McDonald's Just Committed To Increasing Its Diversity. Here's How

McDonald's has just announced two additional steps to increasing its diversity efforts, and this time, it starts with its suppliers. As QSR Web explains, McDonald's and more than 20 of its largest suppliers in the U.S. will make a Mutual Commitment to Diversity Equity and Inclusion (MCDEI), and become accountable to making progress in increasing a culture of inclusion and dismantling barriers to economic opportunities. McDonald's also pledged to make a 10% increase in purchases from diverse-owned suppliers. In 2020, the fast food chain purchased around 23% out of $14 billion of its U.S. supplies from diverse-owned suppliers, and plans to increase that to 25% (or $3.5 billion) by 2025 (via Nation's Restaurant News).

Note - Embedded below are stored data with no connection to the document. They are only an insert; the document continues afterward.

Simulation summary

| formula | symmetry | case | theory | remark | result | experimental value |
|---|---|---|---|---|---|---|
| tantalum(IV) sulfide (TaS2) | - | two-dimensional (2D) nanosheet | WC | - | vacuum work function 6.05 eV | - |
| cadmium(II) chloride (CdCl2) | R-3m, No. 166 | ε_biax = -1% in the (0001) plane | PBE+D3(BJ) | - | atomic volume 24.9 Å3/atom | unstrained CdCl2 (R-3m): volume 24.94 Å³/atom (diffraction) |
| ordered Ge0.5Si2.5C | Pmm2, No. 25 | +1% biaxial strain in (001), no Poisson relaxation | PBE+D3 | - | theoretical band gap Eg 0.00 eV | - |
| Sn2SiGeTe8 | Pmmm, No. 47 | - | PET-OMat-S (machine-learned potential) | - | formation enthalpy 0.15 eV per atom | - |
| MgZnSe2 | P3m1 | +1% uniaxial strain along [1-100] | DFT-PBE | - | theoretical minimum direct energy gap 1.513 eV | - |
| Li2Sn | Fm-3m | - | LDA (VWN) | - | theoretical band gap Eg 0.00 eV | - |
| antiperovskite Sc3BIn | Pm-3m, No. 221 | - | DFT-PBE | doubtful: differences from other cells or methods may come from unequal k-meshes, smearings or other settings | longitudinal wave speed cL in a polycrystal 5.996 km s⁻¹; transverse sound velocity vt of the polycrystalline aggregate 3.607 km s⁻¹; ΘD (elastic) 433.0 K | - |
| Zr2GeSiO8 | C2/m, No. 12 | - | DFT (LDA) | - | mass density 5.421 g cm⁻³; mean NN distance 1.861 angstrom; lattice constant a 9.157 angstrom; unit-cell parameter b 5.987 angstrom; c-axis lattice parameter 4.595 angstrom; angle β between the conventional lattice vectors a and c 91.23 ° | - |
| CrTiCN | Cm, No. 8 | ε_biax = -1.2% in the (001) plane | MACE-MPA-0 (machine-learned potential) | - | strain energy Es 3.205 meV atom⁻¹; half-trace of the in-plane stress tensor (compression negative) -5.002 GPa | - |
| La3Co2 | R-3, No. 148 | with the lattice vectors of La3Ir2 | DFT-PBEsol | - | average DOS within approximately ±0.4 eV of the Fermi level 1.090 states/eV per atom | - |
| LiCaInF6 | P-31c, No. 163 | with the lattice vectors of LiCaGaF6 | DFT-PBE | - | mean NN distance 2.025 angstrom; average nearest-neighbor distance at the 6-coordinate In site 2.076 angstrom | - |
| Cd3SeTe2 | P3m1, No. 156 | ε_[0001] = -1.2%, uniaxial | DFT (LDA) | - | lowest zone-centre optic mode frequency (negative when imaginary) 28.53 cm^-1 | - |
| demicheleite-(Br) (bismuth sulfide bromide) | - | ε_biax = -4.5% in the (100) plane | PBE+D3(BJ) | - | atomic volume 25.4 Å3/atom | unstrained BiSBr (Pnma): volume 26.00 Å³/atom (diffraction) |
| B2 AlRu | - | - | DFT-PBE | - | formation enthalpy -0.64 eV per atom | formation enthalpy -120 kJ/mol, or -0.64 eV/atom |
| LuPdIn | P-62m, No. 189 | ε_biax = -2% in the (0001) plane | DFT-r2SCAN | - | lattice constant a 7.474 angstrom; c-axis lattice parameter 3.812 angstrom; mass density 10.70 g cm⁻³; mean NN distance 2.821 angstrom; d_min(In–first shell) 2.727 angstrom; longest In bond length in the first coordination shell 2.801 angstrom | unstrained LuPdIn (Fe2P type, P-62m): a = 7.629, c = 3.684 Å |
| LiAgAuSn | F-43m, No. 216 | - | optB88-vdW | doubtful: it includes the strain energy of another functional's geometry | formation enthalpy -0.24 eV per atom | - |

These two diversity initiatives are the latest in a series of changes that McDonald's has implemented since 2020, when the chain was served with several lawsuits alleging racial discrimination, including a $1 billion lawsuit from a group of 52 Black, former McDonald's franchisees. By 2021, there were a total of three lawsuits by former and current franchisees alleging racial discrimination (via CNBC).

McDonald's has made some commitments to increase diversity

Whether the multiple lawsuits were a wake-up call that some changes needed to be made, McDonald's started announcing commitments to increase diversity. In November 2020, McDonald's named a new global chief diversity, equity, and inclusion officer who had developed an award-winning diversity and inclusion strategy at a former company, according to Business Chief

In February 2021, the chain announced that it was tying 15% of top executive bonus pay to meeting diversity goals, which includes increasing the number of women and underrepresented groups in leadership positions to 45% (up from 37%) and 35% (up from 29%) by 2025, respectively (via Bloomberg). McDonald's also committed to more than doubling the amount of advertising dollars that it spent with diverse firms, from 2% to 5% by 2024, just as a $10 billion lawsuit was announced in May, alleging bias against Black-owned media companies (via Reuters).

Time will tell whether these initiatives will make a real difference in actually increasing diversity at the chain. They are a welcomed first step towards what McDonald's has listed as a goal on its website, that in every interaction with McDonald's, "Diversity, Equity and Inclusion (DEO) are as evident and familiar as the Arches themselves."